Text shown:
977 Advanced

977 Bitset

Functional Programming

Tutorial

The Problem

Implement a bitset — a fixed-size set of bits stored compactly in Vec<u64> words. Support set, clear, toggle, test, union (OR), intersection (AND), difference (AND NOT), and population count (popcount). Compare with OCaml's 63-bit integer bitset (one GC tag bit is reserved) and with Rust's full 64-bit words.

🎯 Learning Outcomes

• Map bit index i to word index i/64 and bit offset i%64

• Implement set, clear, toggle, test using |=, &= !, ^=, & != 0

• Implement set operations: union (|), intersection (&), difference (& !)

Task objective:
According to the bitset tutorial, to which word index does bit index i map?

Data records:
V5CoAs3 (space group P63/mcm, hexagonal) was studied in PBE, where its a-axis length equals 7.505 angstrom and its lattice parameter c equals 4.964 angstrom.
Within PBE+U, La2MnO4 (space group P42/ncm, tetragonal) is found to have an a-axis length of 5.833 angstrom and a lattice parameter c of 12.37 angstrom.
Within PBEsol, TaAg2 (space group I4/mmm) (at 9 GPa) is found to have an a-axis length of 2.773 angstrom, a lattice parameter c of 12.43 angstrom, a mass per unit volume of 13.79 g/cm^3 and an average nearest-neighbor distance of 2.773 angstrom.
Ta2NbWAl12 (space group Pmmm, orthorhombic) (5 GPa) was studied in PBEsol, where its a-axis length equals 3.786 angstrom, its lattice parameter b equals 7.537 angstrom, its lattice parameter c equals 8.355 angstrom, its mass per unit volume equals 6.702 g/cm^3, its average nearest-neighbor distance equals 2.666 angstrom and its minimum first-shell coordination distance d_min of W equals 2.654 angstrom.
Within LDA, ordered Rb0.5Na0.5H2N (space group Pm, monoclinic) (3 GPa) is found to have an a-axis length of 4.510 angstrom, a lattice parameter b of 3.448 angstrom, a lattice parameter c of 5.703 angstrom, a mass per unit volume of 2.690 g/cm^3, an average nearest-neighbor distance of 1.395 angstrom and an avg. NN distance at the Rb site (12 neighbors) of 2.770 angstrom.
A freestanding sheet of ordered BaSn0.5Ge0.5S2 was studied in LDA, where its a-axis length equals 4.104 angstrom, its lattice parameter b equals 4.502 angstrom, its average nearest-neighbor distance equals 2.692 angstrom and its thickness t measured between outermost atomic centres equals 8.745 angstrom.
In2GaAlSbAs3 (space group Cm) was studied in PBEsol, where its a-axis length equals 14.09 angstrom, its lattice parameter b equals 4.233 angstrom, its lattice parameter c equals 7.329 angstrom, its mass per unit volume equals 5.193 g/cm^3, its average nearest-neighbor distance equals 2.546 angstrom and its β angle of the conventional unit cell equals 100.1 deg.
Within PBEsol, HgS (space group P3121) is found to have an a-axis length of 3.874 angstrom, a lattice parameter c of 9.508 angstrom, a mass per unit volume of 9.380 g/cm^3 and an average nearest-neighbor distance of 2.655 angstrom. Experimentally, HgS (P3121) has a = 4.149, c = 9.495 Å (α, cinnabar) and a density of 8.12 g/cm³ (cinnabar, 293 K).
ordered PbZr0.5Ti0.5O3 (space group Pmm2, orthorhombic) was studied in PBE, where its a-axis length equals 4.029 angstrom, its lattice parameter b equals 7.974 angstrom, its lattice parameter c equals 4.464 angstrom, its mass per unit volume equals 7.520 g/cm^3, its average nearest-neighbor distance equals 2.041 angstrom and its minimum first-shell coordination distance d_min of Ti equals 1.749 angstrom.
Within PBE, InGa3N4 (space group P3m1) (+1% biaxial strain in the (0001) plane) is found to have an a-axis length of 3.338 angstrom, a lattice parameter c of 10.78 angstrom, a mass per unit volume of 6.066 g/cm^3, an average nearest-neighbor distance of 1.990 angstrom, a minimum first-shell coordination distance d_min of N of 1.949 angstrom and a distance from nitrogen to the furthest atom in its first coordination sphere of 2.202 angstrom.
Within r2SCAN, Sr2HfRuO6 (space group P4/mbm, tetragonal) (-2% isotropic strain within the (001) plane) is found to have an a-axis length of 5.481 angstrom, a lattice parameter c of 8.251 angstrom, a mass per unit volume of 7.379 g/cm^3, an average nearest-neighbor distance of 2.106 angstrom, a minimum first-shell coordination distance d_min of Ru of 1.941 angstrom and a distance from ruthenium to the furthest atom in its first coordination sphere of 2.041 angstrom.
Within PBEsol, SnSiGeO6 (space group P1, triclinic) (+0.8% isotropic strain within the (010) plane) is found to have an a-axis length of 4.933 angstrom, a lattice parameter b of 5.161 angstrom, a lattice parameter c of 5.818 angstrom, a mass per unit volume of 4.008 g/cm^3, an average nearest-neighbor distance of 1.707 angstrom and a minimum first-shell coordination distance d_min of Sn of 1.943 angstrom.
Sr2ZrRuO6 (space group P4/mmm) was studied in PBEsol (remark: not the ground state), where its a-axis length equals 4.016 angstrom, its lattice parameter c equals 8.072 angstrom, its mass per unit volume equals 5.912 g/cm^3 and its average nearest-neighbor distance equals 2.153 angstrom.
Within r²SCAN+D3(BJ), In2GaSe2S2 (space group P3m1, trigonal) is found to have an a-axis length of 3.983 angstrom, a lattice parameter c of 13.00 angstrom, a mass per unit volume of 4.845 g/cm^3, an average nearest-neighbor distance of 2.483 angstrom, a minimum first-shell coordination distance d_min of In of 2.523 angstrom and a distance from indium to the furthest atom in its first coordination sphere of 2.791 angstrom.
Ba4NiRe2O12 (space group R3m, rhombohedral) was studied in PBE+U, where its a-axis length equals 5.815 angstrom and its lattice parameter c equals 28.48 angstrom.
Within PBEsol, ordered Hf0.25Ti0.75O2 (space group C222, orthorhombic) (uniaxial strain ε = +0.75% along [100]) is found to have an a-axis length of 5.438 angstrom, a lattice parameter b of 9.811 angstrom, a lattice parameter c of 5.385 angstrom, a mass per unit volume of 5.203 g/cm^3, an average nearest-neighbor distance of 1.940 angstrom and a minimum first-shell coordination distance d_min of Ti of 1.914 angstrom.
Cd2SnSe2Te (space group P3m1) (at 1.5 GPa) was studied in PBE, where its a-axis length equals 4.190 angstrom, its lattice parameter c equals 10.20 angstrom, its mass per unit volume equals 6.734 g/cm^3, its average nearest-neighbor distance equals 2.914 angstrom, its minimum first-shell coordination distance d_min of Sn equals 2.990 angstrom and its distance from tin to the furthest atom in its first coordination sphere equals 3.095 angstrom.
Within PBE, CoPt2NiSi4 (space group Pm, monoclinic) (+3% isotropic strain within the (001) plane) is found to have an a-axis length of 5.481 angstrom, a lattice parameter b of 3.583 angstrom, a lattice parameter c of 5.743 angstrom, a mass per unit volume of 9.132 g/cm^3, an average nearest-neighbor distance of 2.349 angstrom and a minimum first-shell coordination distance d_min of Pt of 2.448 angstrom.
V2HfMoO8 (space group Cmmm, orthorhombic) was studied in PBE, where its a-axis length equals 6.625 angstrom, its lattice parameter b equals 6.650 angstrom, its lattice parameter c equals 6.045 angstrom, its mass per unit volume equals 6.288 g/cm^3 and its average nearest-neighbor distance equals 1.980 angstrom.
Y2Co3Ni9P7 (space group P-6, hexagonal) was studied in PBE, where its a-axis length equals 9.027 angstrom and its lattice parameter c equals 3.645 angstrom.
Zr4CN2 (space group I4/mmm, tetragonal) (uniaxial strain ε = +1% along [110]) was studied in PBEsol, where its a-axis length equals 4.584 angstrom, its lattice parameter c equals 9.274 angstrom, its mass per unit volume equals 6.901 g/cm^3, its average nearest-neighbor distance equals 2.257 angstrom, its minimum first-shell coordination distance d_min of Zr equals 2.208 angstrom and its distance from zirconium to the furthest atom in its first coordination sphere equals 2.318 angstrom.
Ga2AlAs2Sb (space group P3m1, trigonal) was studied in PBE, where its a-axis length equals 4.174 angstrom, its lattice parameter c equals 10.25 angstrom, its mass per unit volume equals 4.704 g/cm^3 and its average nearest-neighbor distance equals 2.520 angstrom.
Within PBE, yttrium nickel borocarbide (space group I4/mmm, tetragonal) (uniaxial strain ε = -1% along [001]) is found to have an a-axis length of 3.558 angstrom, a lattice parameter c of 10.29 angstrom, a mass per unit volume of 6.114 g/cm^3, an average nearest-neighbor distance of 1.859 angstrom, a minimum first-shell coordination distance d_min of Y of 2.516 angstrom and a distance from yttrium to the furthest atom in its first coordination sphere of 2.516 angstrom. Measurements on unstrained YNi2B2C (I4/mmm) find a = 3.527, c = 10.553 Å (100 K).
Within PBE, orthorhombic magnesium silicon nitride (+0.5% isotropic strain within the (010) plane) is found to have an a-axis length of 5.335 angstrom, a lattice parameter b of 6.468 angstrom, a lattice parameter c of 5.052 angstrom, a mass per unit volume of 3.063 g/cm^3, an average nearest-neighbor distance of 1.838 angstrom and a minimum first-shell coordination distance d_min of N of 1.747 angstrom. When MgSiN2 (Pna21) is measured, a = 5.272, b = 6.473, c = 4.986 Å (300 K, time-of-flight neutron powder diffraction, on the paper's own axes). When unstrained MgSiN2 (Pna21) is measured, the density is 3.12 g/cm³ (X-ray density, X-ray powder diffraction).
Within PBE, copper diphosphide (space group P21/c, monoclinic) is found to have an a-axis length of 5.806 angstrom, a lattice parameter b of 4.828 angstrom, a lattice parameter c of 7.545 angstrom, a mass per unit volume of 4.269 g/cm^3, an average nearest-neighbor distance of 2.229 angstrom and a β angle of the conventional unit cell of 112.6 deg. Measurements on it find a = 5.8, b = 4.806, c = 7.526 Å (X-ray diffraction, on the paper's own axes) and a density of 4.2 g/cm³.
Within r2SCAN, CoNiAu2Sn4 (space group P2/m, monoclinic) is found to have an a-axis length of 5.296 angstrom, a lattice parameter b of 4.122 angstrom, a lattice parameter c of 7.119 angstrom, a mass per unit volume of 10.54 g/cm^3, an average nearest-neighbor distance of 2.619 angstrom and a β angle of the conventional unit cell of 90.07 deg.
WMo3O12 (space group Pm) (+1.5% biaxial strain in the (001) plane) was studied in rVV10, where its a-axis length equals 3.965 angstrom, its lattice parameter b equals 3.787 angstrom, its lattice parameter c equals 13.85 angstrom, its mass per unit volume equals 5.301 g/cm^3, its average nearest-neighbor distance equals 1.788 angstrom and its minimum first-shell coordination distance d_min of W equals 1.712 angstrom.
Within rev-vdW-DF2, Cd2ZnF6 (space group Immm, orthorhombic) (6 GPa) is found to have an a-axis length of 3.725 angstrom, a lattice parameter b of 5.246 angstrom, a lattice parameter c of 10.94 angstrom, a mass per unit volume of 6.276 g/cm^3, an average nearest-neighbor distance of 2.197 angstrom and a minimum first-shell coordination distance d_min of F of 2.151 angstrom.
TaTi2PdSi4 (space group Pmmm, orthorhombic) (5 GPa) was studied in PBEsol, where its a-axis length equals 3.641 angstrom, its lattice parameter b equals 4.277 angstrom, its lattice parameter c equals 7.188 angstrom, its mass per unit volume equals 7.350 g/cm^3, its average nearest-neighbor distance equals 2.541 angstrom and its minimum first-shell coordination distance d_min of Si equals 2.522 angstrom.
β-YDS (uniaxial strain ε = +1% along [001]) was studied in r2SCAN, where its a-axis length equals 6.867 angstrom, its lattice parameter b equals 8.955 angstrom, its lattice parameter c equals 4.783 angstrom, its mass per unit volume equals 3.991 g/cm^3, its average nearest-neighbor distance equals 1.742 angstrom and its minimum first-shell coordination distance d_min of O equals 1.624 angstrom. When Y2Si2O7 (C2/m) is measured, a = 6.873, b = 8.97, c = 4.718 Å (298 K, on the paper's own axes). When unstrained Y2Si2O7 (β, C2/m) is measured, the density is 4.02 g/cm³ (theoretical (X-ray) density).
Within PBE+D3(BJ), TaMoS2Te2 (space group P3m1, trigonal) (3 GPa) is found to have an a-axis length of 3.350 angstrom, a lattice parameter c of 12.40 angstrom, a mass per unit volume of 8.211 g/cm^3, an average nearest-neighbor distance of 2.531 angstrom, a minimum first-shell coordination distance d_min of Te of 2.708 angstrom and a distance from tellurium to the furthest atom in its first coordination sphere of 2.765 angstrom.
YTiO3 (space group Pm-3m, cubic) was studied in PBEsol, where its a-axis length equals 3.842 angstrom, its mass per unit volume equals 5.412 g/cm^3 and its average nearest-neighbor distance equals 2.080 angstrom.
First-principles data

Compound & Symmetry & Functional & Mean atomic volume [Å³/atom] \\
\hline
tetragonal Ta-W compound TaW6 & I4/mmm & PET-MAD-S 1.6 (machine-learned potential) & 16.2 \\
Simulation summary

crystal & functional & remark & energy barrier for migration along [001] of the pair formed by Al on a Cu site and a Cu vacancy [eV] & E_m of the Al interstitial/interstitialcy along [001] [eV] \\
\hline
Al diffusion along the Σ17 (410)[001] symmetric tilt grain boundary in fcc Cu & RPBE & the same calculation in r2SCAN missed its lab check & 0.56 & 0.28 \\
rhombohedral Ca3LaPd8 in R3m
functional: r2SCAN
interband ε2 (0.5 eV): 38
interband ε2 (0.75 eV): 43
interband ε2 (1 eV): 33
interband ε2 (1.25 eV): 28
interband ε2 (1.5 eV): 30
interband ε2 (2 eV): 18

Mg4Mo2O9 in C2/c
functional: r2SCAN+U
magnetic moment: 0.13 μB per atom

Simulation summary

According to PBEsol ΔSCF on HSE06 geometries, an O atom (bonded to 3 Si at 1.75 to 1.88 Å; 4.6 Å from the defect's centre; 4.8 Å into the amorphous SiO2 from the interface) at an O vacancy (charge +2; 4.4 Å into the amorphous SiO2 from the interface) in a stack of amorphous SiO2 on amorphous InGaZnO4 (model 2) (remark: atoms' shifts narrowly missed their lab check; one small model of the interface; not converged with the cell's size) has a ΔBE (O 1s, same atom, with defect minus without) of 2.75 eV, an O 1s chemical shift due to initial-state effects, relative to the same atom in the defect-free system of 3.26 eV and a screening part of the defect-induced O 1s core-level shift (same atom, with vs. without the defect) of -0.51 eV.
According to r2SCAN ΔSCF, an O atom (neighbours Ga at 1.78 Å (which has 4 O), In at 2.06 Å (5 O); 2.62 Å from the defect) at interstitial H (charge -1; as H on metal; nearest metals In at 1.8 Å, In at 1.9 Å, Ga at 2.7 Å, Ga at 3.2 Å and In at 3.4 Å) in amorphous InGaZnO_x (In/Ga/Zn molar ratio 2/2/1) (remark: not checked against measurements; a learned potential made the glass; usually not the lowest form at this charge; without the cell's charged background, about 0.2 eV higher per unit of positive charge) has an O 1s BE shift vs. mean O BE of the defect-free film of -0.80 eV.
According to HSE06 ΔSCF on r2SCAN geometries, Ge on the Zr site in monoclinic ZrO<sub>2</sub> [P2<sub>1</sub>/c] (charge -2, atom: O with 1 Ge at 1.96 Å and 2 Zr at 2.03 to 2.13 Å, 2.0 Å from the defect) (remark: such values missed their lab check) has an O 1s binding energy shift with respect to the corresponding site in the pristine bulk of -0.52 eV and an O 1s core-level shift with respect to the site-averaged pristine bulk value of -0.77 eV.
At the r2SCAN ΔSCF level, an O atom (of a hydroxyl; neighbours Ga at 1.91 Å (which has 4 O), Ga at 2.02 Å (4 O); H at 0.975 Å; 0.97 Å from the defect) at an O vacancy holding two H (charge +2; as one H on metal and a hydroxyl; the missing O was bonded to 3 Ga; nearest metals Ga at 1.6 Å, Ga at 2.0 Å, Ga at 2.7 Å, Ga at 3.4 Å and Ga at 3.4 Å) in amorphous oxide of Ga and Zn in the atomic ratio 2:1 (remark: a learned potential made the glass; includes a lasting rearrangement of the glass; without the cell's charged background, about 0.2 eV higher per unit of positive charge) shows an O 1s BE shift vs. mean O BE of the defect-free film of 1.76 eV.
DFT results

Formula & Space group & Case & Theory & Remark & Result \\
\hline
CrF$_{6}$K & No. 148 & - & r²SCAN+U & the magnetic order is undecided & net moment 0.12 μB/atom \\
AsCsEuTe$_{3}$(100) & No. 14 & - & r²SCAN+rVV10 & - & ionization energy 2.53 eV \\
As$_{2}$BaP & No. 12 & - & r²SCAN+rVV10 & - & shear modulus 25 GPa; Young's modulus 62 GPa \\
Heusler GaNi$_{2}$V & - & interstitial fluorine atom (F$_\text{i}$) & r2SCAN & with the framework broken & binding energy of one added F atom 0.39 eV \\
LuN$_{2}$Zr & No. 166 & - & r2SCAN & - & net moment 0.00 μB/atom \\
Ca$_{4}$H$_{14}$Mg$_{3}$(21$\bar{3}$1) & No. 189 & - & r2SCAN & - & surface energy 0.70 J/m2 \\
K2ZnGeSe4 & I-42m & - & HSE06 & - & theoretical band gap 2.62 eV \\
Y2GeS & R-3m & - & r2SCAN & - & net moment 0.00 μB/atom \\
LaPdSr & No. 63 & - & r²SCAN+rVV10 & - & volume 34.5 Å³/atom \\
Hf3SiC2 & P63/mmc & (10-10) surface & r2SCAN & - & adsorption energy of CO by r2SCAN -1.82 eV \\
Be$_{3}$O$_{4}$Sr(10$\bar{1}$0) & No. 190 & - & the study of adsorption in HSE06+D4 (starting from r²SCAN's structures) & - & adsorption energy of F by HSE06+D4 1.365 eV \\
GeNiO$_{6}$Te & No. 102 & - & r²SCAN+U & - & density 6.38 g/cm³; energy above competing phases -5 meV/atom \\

Answer:
i/64